Parenting has also definitely taken on a more involved role since then. Raising a child is no longer seen as solely a mother’s responsibility as it had been for generations past. The increased presence of dads taking on larger roles in a child’s development means that more care is ultimately received by the child. I’ve noticed that even compared to when I was younger, a lot of parents with elementary or middle-school-age children seem to be more invested in seemingly every aspect of their child’s life. 

I’ve witnessed this firsthand, and it came as quite a surprise to me that it would be within my own generation. As a senior on the Rowing Team, I’m more than familiar with the way practices and races run, so my parents don’t have much to get “used to” anymore, if at all. My freshman year, our coach used the Remind app, and updates were sent via text to us. Rarely did I see a parent reply all to any email; for the most part, my teammates and I figured it out by ourselves. This year, all of the parents and rowers were added to an app that allows anyone to ask questions in a chat section. More than three-quarters of the messages are from parents asking about the same, previously answered, relatively small details that I think would be quite easy to find out.

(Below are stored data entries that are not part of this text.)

Relaxed structures: GaAl3P3As

In GaAl3P3As, every Ga atom was replaced by B or In. Each began in the structure of GaAl3P3As, and the atoms and the lattice relaxed within its symmetry.

GaAl3P3As (P3m1), relaxed in r2SCAN:
{"group": "P3m1", "cell": {"a": 3.895, "c": 12.822}, "sites": [["Al", "1a", 0, 0, 0.2449], ["Al", "1c", "2/3", "1/3", 0.5053], ["Al", "1c", "2/3", "1/3", 0.9983], ["As", "1a", 0, 0, 0.4366], ["Ga", "1a", 0, 0, 0.7524], ["P", "1a", 0, 0, 0.9376], ["P", "1c", "2/3", "1/3", 0.1841], ["P", "1c", "2/3", "1/3", 0.6908]]}

GaAl3P3As (P3m1), relaxed in r2SCAN+D3(BJ):
{"group": "P3m1", "cell": {"a": 3.878, "c": 12.768}, "sites": [["Al", "1a", 0, 0, 0.2449], ["Al", "1c", "2/3", "1/3", 0.5054], ["Al", "1c", "2/3", "1/3", 0.9983], ["As", "1a", 0, 0, 0.4365], ["Ga", "1a", 0, 0, 0.7524], ["P", "1a", 0, 0, 0.9376], ["P", "1c", "2/3", "1/3", 0.1841], ["P", "1c", "2/3", "1/3", 0.6909]]}

BAl3P3As (P3m1), relaxed in r2SCAN:
{"group": "P3m1", "cell": {"a": 3.74, "c": 12.516}, "sites": [["Al", "1a", 0, 0, 0.2453], ["Al", "1c", "2/3", "1/3", 0.5173], ["Al", "1c", "2/3", "1/3", 0.9877], ["As", "1a", 0, 0, 0.4398], ["B", "1a", 0, 0, 0.7585], ["P", "1a", 0, 0, 0.9176], ["P", "1c", "2/3", "1/3", 0.1763], ["P", "1c", "2/3", "1/3", 0.7076]]}

InAl3P3As (P3m1), held on the lattice of GaAl3P3As, relaxed in r2SCAN:
{"group": "P3m1", "cell": {"a": 3.895, "c": 12.822}, "sites": [["Al", "1a", 0, 0, 0.2448], ["Al", "1c", "2/3", "1/3", 0.0057], ["Al", "1c", "2/3", "1/3", 0.4972], ["As", "1a", 0, 0, 0.4328], ["In", "1a", 0, 0, 0.7542], ["P", "1a", 0, 0, 0.9494], ["P", "1c", "2/3", "1/3", 0.1881], ["P", "1c", "2/3", "1/3", 0.6778]]}

InAl3P3As (P3m1), held on the lattice of GaAl3P3As, relaxed in r2SCAN+D3(BJ):
{"group": "P3m1", "cell": {"a": 3.878, "c": 12.768}, "sites": [["Al", "1a", 0, 0, 0.2447], ["Al", "1c", "2/3", "1/3", 0.0057], ["Al", "1c", "2/3", "1/3", 0.4971], ["As", "1a", 0, 0, 0.4327], ["In", "1a", 0, 0, 0.7545], ["P", "1a", 0, 0, 0.9495], ["P", "1c", "2/3", "1/3", 0.1881], ["P", "1c", "2/3", "1/3", 0.6777]]}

Some parents definitely take it too far. With the overwhelming emphasis on youth sports today, the path to success starts at a young age. Over the summer, a fight broke out at a Colorado youth baseball game over a call by the umpire — who was 13 years old. The fight wasn’t between the kids, though, as the video graphically and disgustingly displays. When parents try to insert themselves into an event enjoyable for their kids and turn it into a massive ordeal, like this baseball game, it’s time to admit that something significant has been lost.

The issue is not unrelated to students’ lives here.  In an increasingly competitive workforce, where the percentage of Americans with college degrees steadily climbs every year, effects of helicopter parenting and academic peer pressure arise. Especially here at NA, many students are pushed to take challenging classes and participate in multiple extra-curriculars, adding extra stress to their lives. 

With all of these factors, it makes sense that kids today seem to exhibit less independence than their elders did. But frankly, it is an unfair comparison to suggest that we are weaker simply because we weren’t raised under the same circumstances. The ultimate goal of parenting is to provide what the adults feel is most necessary for their child within the constraints of the current era.

Times change.

But let’s hope the bad behavior of certain parents can.